#![feature(btree_range, collections_bound)]
#![deny(missing_docs)]

//! Overview
//! ---------
//! This library contains the internal data structure used by the ironstrom project
//!
//! Design goals
//! ---------------
//! - Lightning fast auto completion / type ahead lookups (~200 microseconds! per lookup)
//! - Not too much searchable text per entry, e.g: street names for locations or movie titles for movies
//! - High number of possible candidates (multiple gigabytes)
//! - It can be recommended, but must not be rquired to fit the whole data set into physical memory
//! - The LookupTable should use virtual memory and OS level optimization to handle larger data sets
//! - Full text search capability
//! - Optimized for hardly ever changing data sets, e.g.: All streets in a country
//! - No mulithreading if not absolutely required => Buy lookup speed with memory, not processing power!
//! - Optimize for returning a small number of matches, e.g: Find first 10 of 2 million movies that contain 'hero'
//! - Only one dimensional coarse sorting required, e.g: Fantasy books should be returnd before science fiction books
//! - Lazy stream/iterator based lookup implementation
//!
//! Accepted drawbacks
//! ------------------
//! - Creating a `LookupTable` for multiple gigabytes of data can take a few minutes
//! - A `LookupTable` can not be modified, only recreated
//! - No fine granular sorting possible: e.g: by lexicographical order
//!
//! Basic Usage
//! -----
//! 1. Create a custom type for the data you want to seacrh for, e.g.: a `Movie` struct
//! 2. Implement the `Lookup` trait for your custom type.

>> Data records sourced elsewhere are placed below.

First-principles data

According to r2SCAN, orthorhombic hafnium tin oxide HfSnO4 (space group Cmmm, #65) has a net magnetic moment μ of 0.0 Bohr magnetons per atom.
At the PBEsol level, orthorhombic CoNi2 intermetallic (space group Pnma, #62) shows a lowest principal resistivity ρ_min at 300 K (phonon scattering only) of 1.91 micro-ohm cm, a mean spin polarisation of the phonon-limited current of 94 %, an abs(mean current spin polarization), e–ph scattering only of 94 % and a largest phonon-limited transport spin polarisation along any direction of 96 %.
According to Boltzmann equation in r²SCAN, orthorhombic magnesium cadmium vanadium oxide Mg2CdV2O8 (space group Cmce, #64) has a wave-like tunneling fraction of the lattice thermal conductivity at 300 K calculated with r2SCAN of 12 %, a lattice thermal conductivity anisotropy ratio κ_max/κ_min at 300 K (BTE, r2SCAN) of 1.21, a minimum over directions of the lattice thermal conductivity κ_l at 300 K from r2SCAN Boltzmann transport of 3.73 W/m-K, a r2SCAN average phonon linewidth-to-frequency ratio at 300 K of 2.4 % and a κ_l,avg (300 K, phonon BTE, r2SCAN) of 4.08 W/m-K.
At the HSE06 level, orthorhombic platinum iodide PtI2 (space group Pnnm, #58) shows a calculated smallest valence-to-conduction band separation at the same k-point of 2.46 eV.
At the r²SCAN with the gap of HSE06, with independent particles level, tetragonal Hf3Zr4SiO16 (space group P-42m, #111) shows a highest principal refractive index n_max (λ → ∞) of 2.11 and a WDD single-effective-oscillator energy E_o of 10.4 eV.
According to r2SCAN, the (10-1) surface of low tridymite (SiO2) (space group Cc, #9) (remark: may be polar) has a surface energy γ of 2.2 J/m^2. Experiment gives SiO2 (amorphous) a mean surface energy of 0.259 J/m² (296 K, surface in air, HF solution calorimetry).
According to PBEsol, with the gap widened to HSE06's, monoclinic beryllium phosphide BeP2 (space group P21/c, #14) (carriers: electrons) has a high-frequency dielectric constant with the band gap corrected to the HSE06 value of 8.2 and a static dielectric constant ε_0 with a scissor correction to the HSE06 gap of 8.5.
According to r2SCAN, 4H-SiC (space group P63mc) has a D_calc of 3.22 g cm⁻³, an energy relative to competing phases of -299 meV atom⁻¹ and a cohesive energy E_c of 6.44 eV per atom. When it is measured, the density is 3.21 g/cm³ (4H). When SiC (phase not stated) is measured, the cohesive energy is 295 kcal/mol.
At the HSE06 level, orthorhombic AsBrF2 (space group Pca21, #29) shows a calculated smallest valence-to-conduction band separation at the same k-point of 5.45 eV and a calculated band gap including spin-orbit coupling of 5.22 eV.
At the HSE06+D3 level, monoclinic Mg2GeS3 (space group P21/c, #14) shows a calculated smallest valence-to-conduction band separation at the same k-point of 1.28 eV, a D_calc of 3.42 g cm⁻³ and an energy relative to competing phases of 75 meV atom⁻¹.
At the r2SCAN level, tetragonal Ga2GeTe (space group I-42d, #122) (temperature: 300, carriers: holes, doping: 19) shows a fraction of hole scattering due to polar phonons in the pure crystal at 300 K of 76 %, a hole POP scattering rate at 300 K (undoped crystal) of 13.7 per ps, a DP constant for holes of 1.8 eV and an ε_inf specified in the AMSET settings of 13.6.
According to r²SCAN+rVV10, cubic tin iridium telluride SnIrTe (space group P213, #198) has a D_calc of 10.85 g cm⁻³, an energy relative to competing phases of 158 meV atom⁻¹, a cohesive energy E_c of 4.78 eV per atom and a DOS(E_F) of 0.78 per eV per atom.
According to r2SCAN, orthorhombic tin silicide SnSi4 (space group Cmcm, #63) has an average volume per atom of 23 Å³ per atom.
According to r2SCAN, tetragonal Al8Si15As9 (space group P-4m2, #115) has a bulk modulus B of 83 GPa.
At the r2SCAN level, rhombohedral tantalum zinc aluminum germanide Ta2Zn3Al14Ge (space group R-3m, #166) shows a net magnetic moment μ of 0.0 Bohr magnetons per atom.
At the Boltzmann equation in r²SCAN level, RbBaIn2(PO4)3 (space group P213) (temperature: 300) shows a r2SCAN average phonon linewidth-to-frequency ratio at 300 K of 18.8 %.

//! 3. Create an `Iterator` that will iterate over all the elements you would like to put into the `LookupTable`
//! 4. Create a new `LookupTable` by calling `LookupTable::from_iter(myMoviesIterator)`
//! 5. Call `myMoviesLookupTable.find("hero")` to get an lazy 'Iterator' over all matching elements
//!
//! Example
//! -------
//!
//! Let's build a `LookupTable` to find restaurants by name.
//!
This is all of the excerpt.